Addressing Andersen partners in London last week, at a near two-hour question and answer session – the first time Connolly has addressed Andersen partners – he spelt out the aims of the firm.
The two firms are expected to be officially merged by 1 July, subject to regulatory approval, and Connolly, in an attempt to alleviate fears of Andersen partners, outlined his intentions.
According to witnesses at the session, he said Deloitte partners, in instances where they earned less than their peers at Andersen, would be offered performance-related bonus schemes to counterbalance any shortfall.
But a spokeswoman for Deloitte said: ‘We believe Deloitte partners earn more than Andersen partners.’ But they refused to comment further on what they described as a ‘private meeting’.

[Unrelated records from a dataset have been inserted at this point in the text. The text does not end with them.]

Relaxed structures: V2Se3

In V2Se3, one V atom in 12 (site 2 of 3) was replaced by Ti or Mn. All runs used one cell of 30 atoms, in which the atoms and the lattice relaxed.

V2Se3 (Cm), relaxed in r2SCAN:
{"group": "Cm", "cell": {"a": 6.118, "b": 10.524, "c": 6.312, "beta": 110.99}, "sites": [["Se", "2a", 0.1199, 0.5, 0.6765], ["Se", "2a", 0.1669, 0, 0.2466], ["Se", "4b", 0.1493, 0.1544, 0.7644], ["Se", "4b", 0.1573, 0.3212, 0.2373], ["V", "2a", 0.3869, 0.5, 0.4336], ["V", "2a", 0.4903, 0, 0.9947], ["V", "4b", 0.3629, 0.3723, 0.9824]]}

V2Se3 (Cm), relaxed in r2SCAN+rVV10:
{"group": "Cm", "cell": {"a": 6.074, "b": 10.451, "c": 6.263, "beta": 110.73}, "sites": [["Se", "2a", 0.0784, 0.5, 0.7551], ["Se", "2a", 0.1299, 0, 0.3247], ["Se", "4b", 0.0902, 0.1804, 0.76], ["Se", "4b", 0.097, 0.3448, 0.2378], ["V", "2a", 0.2582, 0, 0.0028], ["V", "2a", 0.36, 0.5, 0.5654], ["V", "4b", 0.3848, 0.3713, 0.0183]]}

V2Se3 (Cm), relaxed in r2SCAN50:
{"group": "Cm", "cell": {"a": 6.108, "b": 10.434, "c": 6.43, "beta": 109.36}, "sites": [["Se", "2a", 0.1022, 0.5, 0.7602], ["Se", "2a", 0.1281, 0, 0.3214], ["Se", "4b", 0.0889, 0.3421, 0.2301], ["Se", "4b", 0.0926, 0.17, 0.7783], ["V", "2a", 0.2663, 0, 0.0211], ["V", "2a", 0.3377, 0.5, 0.5086], ["V", "4b", 0.3865, 0.3746, 0.0261]]}

Ti substituting for V (site 2 of 3) in V2Se3 (Cm), 1 in 12, spin-polarized, relaxed in r2SCAN:
30
Lattice="5.133 -1.9731 6.0322 -4.2583 3.4698 6.0378 -4.3278 -7.4737 6.1487" pbc="T T T"
V 0.511 -1.855 3.232
Se -0.564 -3.713 4.704
Se 2.589 -2.032 4.672
Se -0.674 -0.141 4.674
V 1.409 -0.309 6.016
V 4.878 -1.923 6.098
V -1.716 1.899 6.102
V -1.759 -5.776 6.186
V 1.378 -3.574 6.255
V -1.408 -1.96 6.257
Se 0.407 -5.563 7.52
Se -2.65 -3.792 7.522
Se 3.705 -3.722 7.502
Se -2.692 -0.015 7.506
Se -2.706 -7.411 7.824
Se 0.485 -1.906 7.816
V -0.702 -3.955 9.178
Se 1.422 -0.291 10.628
Se 1.343 -7.539 10.735
Se -4.827 -3.963 10.739
Se -1.735 -5.739 10.776
Se 1.369 -3.94 10.813
Se -1.717 -2.151 10.815
V 0.205 -5.561 12.337
V -2.543 -3.968 12.339
V 0.218 -2.371 12.367
Se -0.786 -7.543 13.634
Se -3.769 -5.813 13.636
Se -0.696 -3.949 13.986
Ti -1.856 -5.952 15.515

Ti substituting for V (site 2 of 3) in V2Se3 (Cm), 1 in 12, spin-polarized, relaxed in PBEsol:
30
Lattice="4.9171 -1.827 5.7878 -4.0244 3.3552 5.7931 -4.0695 -7.0276 5.7995" pbc="T T T"
V 0.491 -1.759 3.307
Se -0.583 -3.614 4.41
Se 2.63 -1.846 4.384
Se -0.646 0.053 4.386
V -1.752 -5.633 5.841
V 1.24 -0.469 5.79
V -4.106 -6.991 5.879
V 1.27 -3.171 5.881
V -1.119 -1.787 5.882
Se 0.381 -5.173 7.218
Se -2.413 -3.554 7.22
Se 3.562 -3.546 7.197
Se -2.582 0.016 7.201
Se -2.518 -6.956 7.66
Se 0.479 -1.785 7.651
V -0.576 -3.606 9.135
Se 1.28 -6.952 10.193
Se -1.653 -5.466 10.216
Se -4.4 -3.66 10.197
Se 1.567 -3.682 10.203
Se -1.705 -1.785 10.205
Se 1.36 -0.267 10.178
V 0.213 -2.249 11.582
V -5.785 -4.995 11.671
V 0.194 -5.013 11.692
V -2.177 -3.639 11.694
Se -0.661 -7.073 12.958
Se -3.538 -5.405 12.96
Se -0.525 -3.524 13.434
Ti -1.627 -5.426 14.71

Ti substituting for V (site 2 of 3) in V2Se3 (Cm), 1 in 12, spin-polarized, relaxed in r2SCAN+rVV10:
30
Lattice="5.1143 -1.9464 5.9855 -4.2259 3.4668 5.9911 -4.2888 -7.4062 6.0703" pbc="T T T"
V 0.513 -1.838 3.208
Se 2.597 -2.012 4.621
Se -0.672 -0.117 4.623
Se -0.562 -3.693 4.664
V 1.42 -0.276 5.941
V -1.74 -5.729 6.097
V 4.865 -1.894 6.061
V -1.697 1.909 6.065
V 1.377 -3.537 6.212
V -1.388 -1.934 6.214
Se 0.415 -5.53 7.456
Se -2.638 -3.76 7.457
Se 3.682 -3.684 7.458
Se -2.66 -0.008 7.462
Se -2.671 -7.336 7.76
Se 0.506 -1.855 7.768
V -0.667 -3.88 9.066
Se 1.344 -7.448 10.613
Se -4.761 -3.909 10.617
Se 1.422 -0.276 10.558
Se -1.705 -5.672 10.651
Se 1.4 -3.884 10.689
Se -1.697 -2.09 10.691
V 0.226 -5.486 12.217
V -2.502 -3.905 12.219
V 0.248 -2.305 12.235
Se -0.756 -7.467 13.511
Se -3.732 -5.742 13.513
Se -0.662 -3.876 13.869
Ti -1.816 -5.869 15.358

Mn substituting for V (site 2 of 3) in V2Se3 (Cm), 1 in 12, spin-polarized, relaxed in r2SCAN:
30
Lattice="5.1383 -1.9684 6.1107 -4.2568 3.4767 6.1164 -4.2788 -7.3892 6.2036" pbc="T T T"
V 0.388 -2.069 3.387
Se 2.608 -1.838 4.68
Se -0.514 -0.029 4.682
Se -0.57 -3.724 4.872
V 1.602 -3.512 6.169
V -1.464 -1.734 6.171
V 4.838 -1.98 6.287
V 1.421 -0.29 6.288
V -1.744 1.835 6.291
V -1.77 -5.795 6.44
Se 0.467 -5.412 7.608
Se 3.689 -3.827 7.634
Se -2.547 -3.665 7.61
Se -2.774 -0.081 7.638
Se 0.469 -1.935 7.783
Se -2.706 -7.412 8.011
V -0.613 -3.803 9.374
Se 1.466 -3.945 10.834
Se -1.769 -2.071 10.836
Se -1.669 -5.626 10.884
Se 1.418 -0.299 10.87
Se 1.434 -7.523 11.008
Se -4.858 -3.877 11.012
V 0.261 -2.298 12.243
V 0.285 -5.505 12.427
V -2.533 -3.871 12.429
Se -0.672 -7.466 13.763
Se -3.758 -5.678 13.764
Se -0.64 -3.855 14.004
Mn -1.811 -5.877 15.504

Mn substituting for V (site 2 of 3) in V2Se3 (Cm), 1 in 12, spin-polarized, relaxed in PBEsol:
30
Lattice="4.8933 -1.8488 5.8865 -4.0314 3.3237 5.8918 -4.0829 -7.0509 5.9471" pbc="T T T"
V 0.467 -1.797 3.546
Se 2.652 -1.814 4.371
Se -0.634 0.091 4.373
Se -0.572 -3.59 4.7
V 1.249 -0.45 5.839
V 1.455 -3.152 5.999
V 4.48 -2.025 5.982
V -1.199 -1.614 6
V -1.725 1.571 5.986
V -1.752 -5.628 6.218
Se 0.431 -5.157 7.364
Se -2.427 -3.501 7.366
Se 3.455 -3.623 7.514
Se -2.6 -0.114 7.518
Se -2.67 -7.214 7.707
Se 0.463 -1.808 7.712
V -0.603 -3.649 9.309
Se 1.356 -0.269 10.265
Se -1.687 -5.521 10.354
Se 1.544 -3.684 10.41
Se -1.7 -1.803 10.412
Se 1.322 -7.106 10.571
Se -4.559 -3.698 10.574
V 0.151 -5.041 11.826
V -2.184 -3.688 11.828
V 0.311 -2.073 11.78
Se -0.67 -7.08 13.149
Se -3.543 -5.415 13.151
Se -0.538 -3.54 13.557
Mn -1.631 -5.427 14.787

Mn substituting for V (site 2 of 3) in V2Se3 (Cm), 1 in 12, spin-polarized, relaxed in r2SCAN+rVV10:
30
Lattice="5.1205 -1.9443 6.0553 -4.2271 3.4733 6.0609 -4.2431 -7.3275 6.1204" pbc="T T T"
V 0.393 -2.047 3.349
Se 2.619 -1.812 4.61
Se -0.509 0 4.612
Se -0.565 -3.701 4.831
V 1.61 -3.467 6.11
V -1.442 -1.699 6.112
V 4.823 -1.959 6.219
V 1.431 -0.258 6.215
V -1.73 1.839 6.223
V -1.745 -5.739 6.332
Se 0.475 -5.375 7.54
Se -2.532 -3.632 7.542
Se 3.674 -3.796 7.573
Se -2.752 -0.072 7.577
Se 0.483 -1.896 7.724
Se -2.676 -7.348 7.917
V -0.597 -3.761 9.282
Se 1.49 -3.893 10.708
Se -1.747 -2.017 10.71
Se -1.65 -5.58 10.773
Se 1.421 -0.282 10.751
Se 1.434 -7.434 10.862
Se -4.791 -3.826 10.866
V 0.276 -2.258 12.12
V 0.309 -5.439 12.308
V -2.5 -3.811 12.31
Se -0.64 -7.404 13.631
Se -3.732 -5.612 13.633
Se -0.614 -3.795 13.891
Mn -1.774 -5.798 15.336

Meanwhile, Connolly added at the meeting that he was committed to selling off Deloitte Consulting, but he would be looking to grow its internal consultancy arm, Management Solutions.
Deloitte reluctantly announced in February it was going to spin off Deloitte Consulting from the firm’s audit operation.

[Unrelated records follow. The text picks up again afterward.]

Relaxed structures: LaMn on amorphous SiO2

The learned potential PET-MAD made the oxide and the electrode by melting and quenching. DFT then relaxed the atoms toward forces of 0.1 eV/Å.

A periodic stack of oxide and electrode (La25Mn25O68Si34), relaxed in r2SCAN:
152
Lattice="10.5 0 0 0 10.5 0 0 0 27.2397" pbc="T T T"
O 7.122 7.467 0.101
O 5.664 5.201 0.244
Si 3.641 8.304 0.465
Si 5.429 3.665 0.7
O 6.903 3.042 0.947
O 9.537 3.828 0.882
Si 0.425 4.679 0.969
Si 6.117 6.571 0.991
O 4.778 7.444 1.23
O 7.584 9.842 1.2
O 1.732 3.772 1.288
O 3.115 9.407 1.514
Si 8.336 3.099 1.708
O 4.383 3.621 1.948
O 2.746 1.481 1.98
O 8.801 1.583 1.974
Si 2.865 3.076 2.208
O 0.228 5.77 2.151
O 6.905 6.165 2.348
Si 8.319 0.109 2.411
Si 2.895 0.017 2.652
O 9.604 9.739 2.821
O 8.053 3.879 3.105
O 1.601 10.101 3.503
Si 7.585 5.356 3.579
O 4.112 0.129 3.729
O 7.326 0.25 3.683
Si 0.019 6.237 3.683
O 2.584 3.444 3.759
O 0.464 7.767 3.844
Si 0.242 9.347 3.887
O 8.947 6.086 4.1
O 5.146 7.538 4.384
O 1.046 5.416 4.636
O 6.433 5.221 4.736
Si 2.342 4.515 4.938
O 0.381 1.825 4.971
O 3.722 5.341 5.211
Si 5.156 6.103 5.214
Si 7.101 0.263 5.28
Si 4.213 0.383 5.324
O 10.296 9.787 5.395
O 5.694 1.069 5.605
Si 5.441 8.375 5.787
O 6.839 9.217 5.773
O 2.982 1.253 5.889
Si 10.023 0.788 5.962
O 8.393 0.96 6.025
Si 1.579 2.044 6.106
O 4.246 9.438 6.095
O 1.977 3.617 6.268
O 5.392 6.952 6.652
O 0.574 1.26 7.224
La 5.621 2.501 8.459
La 3.364 5.282 8.841
La 10.445 8.158 9.391
La 9.253 4.319 9.558
La 7.805 10.463 9.664
La 1.074 1.33 9.921
La 3.656 9.554 9.863
Mn 3.753 2.566 10.697
La 6.342 6.678 10.72
Mn 1.296 6.134 10.797
Mn 5.435 1.206 10.937
Mn 5.412 3.896 10.94
Mn 1.917 3.949 10.98
Mn 9.211 2.116 11.338
Mn 7.133 2.483 11.27
Mn 3.215 7.082 11.257
Mn 8.748 8.062 11.335
Mn 9.469 10.177 11.485
Mn 3.671 5.036 11.611
Mn 9.98 6.238 11.696
Mn 10.485 3.926 11.905
Mn 3.799 0.162 12.196
Mn 3.899 8.552 12.637
La 1.165 9.057 12.933
La 6.452 9.636 13.038
La 1.777 2.202 13.336
La 8.238 4.534 13.315
La 5.176 2.681 13.68
La 8.759 1.126 13.891
La 1.683 5.894 13.936
La 4.903 6.027 14.078
La 8.704 7.488 14.153
Mn 3.739 0.09 14.432
Mn 3.821 8.614 14.85
Mn 7.182 4.185 15.841
Mn 2.721 1.517 15.877
Mn 3.418 3.518 15.906
La 10.496 3.539 16.265
Mn 9.117 5.287 16.319
Mn 2.972 7.57 16.537
La 5.679 1.231 16.636
Mn 5.37 4.305 16.715
Mn 2.887 5.447 16.765
La 6.124 7.558 16.795
La 2.129 9.916 17.01
La 10.373 6.814 17.401
Mn 4.564 5.884 18.051
La 3.172 3.159 18.572
La 7.488 4.571 18.803
O 9.174 6.201 19.611
La 3.35 6.971 19.587
Si 0.602 9.042 20.009
O 1.18 2.284 20.647
O 0.85 7.431 20.695
O 1.892 10.11 20.667
Si 10.158 6.293 20.851
O 0.545 4.899 20.976
O 9.865 9.39 21.105
Si 1.724 0.964 21.531
O 9.356 2.971 21.619
Si 0.402 3.418 21.563
O 6.825 2.827 22.191
O 9.28 6.436 22.236
O 2.974 1.705 22.329
O 8.428 0.564 22.412
Si 8.294 2.143 22.517
Si 9.781 10.165 22.498
O 0.568 0.656 22.647
O 3.91 7.017 22.553
O 6.74 7.357 22.672
O 3.5 4.411 22.939
O 1.103 3.393 23.041
Si 8.022 6.495 23.232
Si 2.667 3.026 23.268
Si 5.295 7.484 23.385
O 7.372 5.069 23.58
Si 6.925 3.55 23.688
Si 3.611 5.829 23.722
O 9.725 9.288 23.84
O 5.143 8.968 23.971
O 8.251 2.654 24.089
O 5.01 6.276 24.488
O 5.623 3.304 24.569
O 8.54 7.123 24.632
O 3.067 2.67 24.791
O 2.422 5.954 24.804
O 4.846 0.793 25.076
Si 9.626 8.249 25.057
Si 4.562 2.345 25.324
O 0.58 7.638 25.35
Si 5.22 9.766 25.374
Si 1.564 6.577 26.046
O 6.705 9.71 25.98
O 9.122 8.929 26.442
O 4.199 9.089 26.413
O 0.71 5.423 26.799
O 4.666 2.739 26.868
Si 7.637 8.98 27.075
O 2.48 7.308 27.168

A periodic stack of oxide and electrode (La25Mn25O68Si34), relaxed in r2SCAN:
152
Lattice="10.5 0 0 0 10.5 0 0 0 27.2982" pbc="T T T"
O 4.503 1.466 0.09
Si 8.962 7.495 1.039
O 7.571 8.332 0.953
Si 6.108 8.959 1.193
O 2.521 0.342 1.285
Si 5.202 1.425 1.545
O 6.055 0.044 1.658
O 9.985 8.568 1.653
O 5.84 2.914 1.905
O 9.169 6.181 2.014
O 5.543 7.969 2.306
O 0.336 0.314 2.434
Si 1.885 0.71 2.737
O 4.065 1.687 2.769
O 1.244 5.843 2.754
O 3.59 4.409 2.886
Si 9.945 9.586 2.876
Si 4.672 3.218 3.06
Si 10.184 5.56 3.163
O 10.076 3.947 3.318
O 1.532 2.15 3.445
O 8.495 10.165 3.368
Si 2.649 5.608 3.543
O 3.487 6.99 3.459
Si 4.995 7.48 3.698
O 2.521 10.166 3.834
Si 0.236 2.782 4.247
O 0.069 8.868 4.195
O 5.86 6.283 4.4
O 5.391 3.321 4.49
O 9.449 1.815 4.589
O 9.816 6.145 4.632
Si 8.419 0.563 4.733
O 5.181 8.731 4.717
O 6.854 0.855 5.043
O 2.324 5.353 5.09
Si 2.769 10.204 5.423
O 4.008 0.78 5.605
O 0.903 3.269 5.654
Si 10.435 9.296 5.745
Si 6.339 6.266 5.96
O 9.063 10.159 5.958
Si 5.596 0.811 6.094
Si 5.187 3.544 6.074
O 7.818 6.862 6.122
O 1.242 10.255 6.107
Si 9.421 6.499 6.165
Si 4.906 8.673 6.327
O 3.636 3.673 6.442
Si 2.052 4.337 6.395
O 3.293 8.931 6.35
O 6.158 4.765 6.533
O 10.26 7.904 6.573
O 5.711 2.222 6.892
O 5.354 7.227 6.856
O 5.733 9.929 6.963
O 9.656 5.478 7.357
La 0.043 2.924 8.521
La 1.047 6.383 8.915
La 2.101 10.095 8.964
La 3.759 3.289 9.254
La 8.575 9.437 9.262
La 7.947 5.502 9.537
La 7.4 2.304 10.633
Mn 10.439 0.279 10.738
La 4.232 6.489 10.752
Mn 0.051 8.644 10.796
Mn 10.178 4.587 10.953
Mn 2.204 1.683 11.06
Mn 0.074 2.475 11.154
Mn 2.291 8.331 11.202
Mn 9.977 6.614 11.344
Mn 1.888 4.385 11.453
La 4.693 0.136 11.591
Mn 5.771 3.534 11.568
Mn 3.508 3.046 12.043
Mn 1.543 6.391 11.958
Mn 1.831 10.306 12.019
La 7.112 7.265 12.816
La 8.254 10.467 13.003
Mn 6.045 2.373 13.403
La 8.468 4.208 13.431
La 0.713 1.93 13.693
La 0.25 8.492 13.783
La 4.383 4.906 13.887
La 3.665 8.491 14.199
Mn 6.085 0.537 14.778
La 1.145 5.225 14.781
La 3.823 1.485 15.154
Mn 8.148 7.658 15.239
Mn 6.52 3.207 15.343
Mn 8.005 1.569 15.402
Mn 7.063 5.474 15.619
Mn 6.506 9.008 15.636
Mn 5.624 6.969 15.816
Mn 8.54 9.961 15.818
Mn 10.329 7.699 16
Mn 9.254 5.84 16.457
Mn 1.986 7.838 16.49
Mn 3.697 6.503 16.764
La 9.058 3.723 17.152
La 0.325 10.258 17.218
La 4.712 4.578 17.479
La 6.865 0.773 17.846
La 4.266 8.837 17.971
La 7.785 7.59 18.053
La 1.147 6.554 18.422
O 7.093 9.79 19.817
Si 10.24 8.877 20.094
O 10.338 0.001 20.554
O 6.462 7.451 20.702
O 1.173 8.307 20.855
Si 7.402 8.83 21.037
O 8.96 8.331 21.061
O 2.217 5.99 21.329
O 3.87 7.949 21.295
O 4.76 5.43 21.358
Si 5.196 6.995 21.593
Si 2.301 7.589 21.705
O 0.529 2.159 21.788
O 2.806 3.531 21.937
Si 0.029 0.629 22.009
Si 3.336 5.045 22.062
O 6.978 9.259 22.56
Si 1.434 3.115 22.715
O 9.262 0.472 23.081
O 1.009 10.295 23.071
O 0.608 4.453 23.159
O 5.62 7.148 23.154
O 2.138 7.702 23.319
O 3.461 5.485 23.63
Si 6.416 8.402 23.812
O 1.828 2.351 24.081
Si 10.288 10.276 24.192
O 9.541 6.055 24.541
Si 2.699 6.674 24.455
Si 0.282 5.01 24.662
O 5.351 9.283 24.662
O 7.568 7.822 24.8
O 9.952 8.811 24.79
O 1.505 5.917 25.245
Si 9.095 7.478 25.216
O 0.032 0.876 25.377
Si 0.954 2.225 25.441
O 3.579 7.514 25.516
O 0.131 3.645 25.581
Si 4.307 8.928 25.851
O 3.194 10.1 26.086
O 2.013 1.989 26.632
O 9.295 7.173 26.797
Si 3.023 0.835 27.133
O 5.177 8.79 27.198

It is understood the firm is considering a number of options including a separate private partnership, selling the business or a flotation on the Stock Exchange.

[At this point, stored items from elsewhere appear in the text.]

Relaxed surfaces of IrRePt2 (P63/mmc)

Miller indices refer to the conventional cell with roughly a = 2.8 Å, c = 17.9 Å. A slab's termination, or an adsorbate's site, needn't be the most stable one. Unless it was free, the lattice is the bulk crystal's, which may come from another functional.

A (0001) slab (2 Ir, 4 Pt and 2 Re atoms), relaxed in RPBE with the first 4 atoms held:
8
Lattice="2.7978 0 0 -1.3989 2.423 0 0 0 30.2718" pbc="T T F"
Re 1.399 0.808 11.778
Pt 0 1.615 13.976
Ir 0 0 16.296
Pt 1.399 0.808 18.617
Ir 0 0 7.307
Pt 0 1.615 9.6
Re 0 1.615 20.784
Pt 1.399 0.808 23.003

A (0001) slab with N added as an adsorbate (8 Ir, 1 N, 16 Pt and 8 Re atoms), relaxed in RPBE with the first 24 atoms held:
33
Lattice="5.5956 0 0 -2.7978 4.8459 0 0 0 30.2718" pbc="T T F"
Pt 1.399 0.808 6.019
Pt 4.197 0.808 6.019
Pt 0 3.231 6.019
Pt 2.798 3.231 6.019
Re 0 1.615 8.237
Re 2.798 1.615 8.237
Re -1.399 4.038 8.237
Re 1.399 4.038 8.237
Pt 1.399 0.808 10.405
Pt 4.197 0.808 10.405
Pt 0 3.231 10.405
Pt 2.798 3.231 10.405
Ir 0 0 12.726
Ir 2.798 0 12.726
Ir -1.399 2.423 12.726
Ir 1.399 2.423 12.726
Pt 0 1.615 15.046
Pt 2.798 1.615 15.046
Pt -1.399 4.038 15.046
Pt 1.399 4.038 15.046
Re 1.399 0.808 17.244
Re 4.197 0.808 17.244
Re 0 3.231 17.244
Re 2.798 3.231 17.244
Pt -0.009 1.621 19.415
Pt 2.807 1.621 19.415
Pt -1.399 4.028 19.415
Pt 1.399 4.038 19.445
Ir -1.399 2.423 21.642
Ir 1.399 2.498 21.842
Ir 0.065 4.809 21.842
Ir 2.733 4.809 21.842
N 1.399 0.808 22.818

A (0001) slab with N added as an adsorbate (8 Ir, 1 N, 16 Pt and 8 Re atoms), relaxed in RPBE with the first 24 atoms held:
33
Lattice="5.5956 0 0 -2.7978 4.8459 0 0 0 30.2718" pbc="T T F"
Pt 1.399 0.808 6.019
Pt 4.197 0.808 6.019
Pt 0 3.231 6.019
Pt 2.798 3.231 6.019
Re 0 1.615 8.237
Re 2.798 1.615 8.237
Re -1.399 4.038 8.237
Re 1.399 4.038 8.237
Pt 1.399 0.808 10.405
Pt 4.197 0.808 10.405
Pt 0 3.231 10.405
Pt 2.798 3.231 10.405
Ir 0 0 12.726
Ir 2.798 0 12.726
Ir -1.399 2.423 12.726
Ir 1.399 2.423 12.726
Pt 0 1.615 15.046
Pt 2.798 1.615 15.046
Pt -1.399 4.038 15.046
Pt 1.399 4.038 15.046
Re 1.399 0.808 17.244
Re 4.197 0.808 17.244
Re 0 3.231 17.244
Re 2.798 3.231 17.244
Pt 0.013 1.623 19.419
Pt 2.785 1.623 19.419
Pt -1.399 4.038 19.402
Pt 1.399 4.023 19.419
Ir 1.398 2.422 21.651
Ir 2.844 0.026 21.818
Ir 5.548 0.026 21.818
Ir 4.196 2.368 21.818
N -1.4 4.038 22.848

A (0001) slab with O added as an adsorbate (8 Ir, 1 O, 16 Pt and 8 Re atoms), relaxed in RPBE with the first 24 atoms held:
33
Lattice="5.5956 0 0 -2.7978 4.8459 0 0 0 30.2718" pbc="T T F"
Pt 1.399 0.808 6.019
Pt 4.197 0.808 6.019
Pt 0 3.231 6.019
Pt 2.798 3.231 6.019
Re 0 1.615 8.237
Re 2.798 1.615 8.237
Re -1.399 4.038 8.237
Re 1.399 4.038 8.237
Pt 1.399 0.808 10.405
Pt 4.197 0.808 10.405
Pt 0 3.231 10.405
Pt 2.798 3.231 10.405
Ir 0 0 12.726
Ir 2.798 0 12.726
Ir -1.399 2.423 12.726
Ir 1.399 2.423 12.726
Pt 0 1.615 15.046
Pt 2.798 1.615 15.046
Pt -1.399 4.038 15.046
Pt 1.399 4.038 15.046
Re 1.399 0.808 17.244
Re 4.197 0.808 17.244
Re 0 3.231 17.244
Re 2.798 3.231 17.244
Pt 0 1.615 19.42
Pt 2.798 1.607 19.415
Pt -1.391 4.043 19.415
Pt 1.391 4.043 19.415
Ir 2.798 0 21.66
Ir 0 0.108 21.805
Ir -1.306 2.369 21.805
Ir 1.305 2.369 21.806
O 2.798 3.231 22.894

A (0001) slab with O added as an adsorbate (8 Ir, 1 O, 16 Pt and 8 Re atoms), relaxed in RPBE with the first 24 atoms held:
33
Lattice="5.5956 0 0 -2.7978 4.8459 0 0 0 30.2718" pbc="T T F"
Pt 1.399 0.808 6.019
Pt 4.197 0.808 6.019
Pt 0 3.231 6.019
Pt 2.798 3.231 6.019
Re 0 1.615 8.237
Re 2.798 1.615 8.237
Re -1.399 4.038 8.237
Re 1.399 4.038 8.237
Pt 1.399 0.808 10.405
Pt 4.197 0.808 10.405
Pt 0 3.231 10.405
Pt 2.798 3.231 10.405
Ir 0 0 12.726
Ir 2.798 0 12.726
Ir -1.399 2.423 12.726
Ir 1.399 2.423 12.726
Pt 0 1.615 15.046
Pt 2.798 1.615 15.046
Pt -1.399 4.038 15.046
Pt 1.399 4.038 15.046
Re 1.399 0.808 17.244
Re 4.197 0.808 17.244
Re 0 3.231 17.244
Re 2.798 3.231 17.244
Pt 0 1.615 19.416
Pt 2.798 1.605 19.406
Pt -1.39 4.043 19.406
Pt 1.39 4.043 19.406
Ir 2.798 0 21.665
Ir 1.494 2.478 21.797
Ir 4.102 2.478 21.797
Ir 2.798 4.736 21.797
O 0 1.615 22.891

PricewaterhouseCoopers took more than a year to decide to float its consultancy after failing to sell it to Hewlett-Packard in November of 2000.
Connolly admitted to Accountancy Age earlier this year that Deloitte’s decision was a reaction to events in the US following the Enron disaster, and to business concerns of awarding non-audit contracts to audit clients.
‘Our conclusion was that we were putting at risk a lot of business in our consultancy and this was the right action,’ he added.